> [TASK DETAILS] Return each line of the listing that follows in which the string "strain" can be found.

> [RECORD SET]
{"formula": "Co4NiCu5", "sg": "Cm", "case": "+1.2% biaxial strain in the (100) plane", "xc": "GGA-PBEsol", "lattice parameter along the a axis [Å]": 9.059, "b [Å]": 2.480, "lattice constant c [Å]": 9.812, "density [g cm⁻³]": 9.229, "mean nearest-neighbour distance [Å]": 2.419, "minimum distance from Ni to its nearest neighbors [Å]": 2.431}
{"formula": "Mg6MnAs2", "sg": "P-62m", "case": "+0.75% [0001] uniaxial strain", "xc": "GGA-PBEsol", "cell volume per atom [Å3/atom]": 19.7}
{"formula": "V2PdLi", "sg": "P4/mmm", "xc": "PET-OMat-S (machine-learned potential)", "cell volume per atom [Å3/atom]": 13.4}
{"formula": "RhMnSe4", "sg": "C2/m", "xc": "SOGGA", "density of electronic states g(E) within roughly 0.2 eV on either side of the Fermi level [states/eV per atom]": 0.481, "spin polarisation in the vicinity of the Fermi level [%]": 4.33, "maximum site-projected spin moment [Bohr magnetons]": 2.919}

Compound	Space group	Case	Functional	Static k value	experiment
rhombohedral SbI3	R-3	-	PBE+D3(BJ)	16.2	static permittivity = 9.1 (at 3.75e8 Hz)
cubic perovskite KZnF3	Pm-3m	-1.6% uniaxial strain along [001]	PBE	10.5	unstrained KZnF3 (Pm-3m): static permittivity = 8.6 (single crystal, infrared reflectivity at room temperature)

Simulation summary

When SnSi3 in P3m1 (on the lattice of GeSi3) is calculated with r2SCAN, the mean distance to the nearest neighbour is 2.325 Å and the mean distance from the Sn site to its 4 nearest neighbours is 2.451 Å.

> [ANSWER BOX]
{"formula": "Co4NiCu5", "sg": "Cm", "case": "+1.2% biaxial strain in the (100) plane", "xc": "GGA-PBEsol", "lattice parameter along the a axis [Å]": 9.059, "b [Å]": 2.480, "lattice constant c [Å]": 9.812, "density [g cm⁻³]": 9.229, "mean nearest-neighbour distance [Å]": 2.419, "minimum distance from Ni to its nearest neighbors [Å]": 2.431}
{"formula": "Mg6MnAs2", "sg": "P-62m", "case": "+0.75% [0001] uniaxial strain", "xc": "GGA-PBEsol", "cell volume per atom [Å3/atom]": 19.7}
cubic perovskite KZnF3	Pm-3m	-1.6% uniaxial strain along [001]	PBE	10.5	unstrained KZnF3 (Pm-3m): static permittivity = 8.6 (single crystal, infrared reflectivity at room temperature)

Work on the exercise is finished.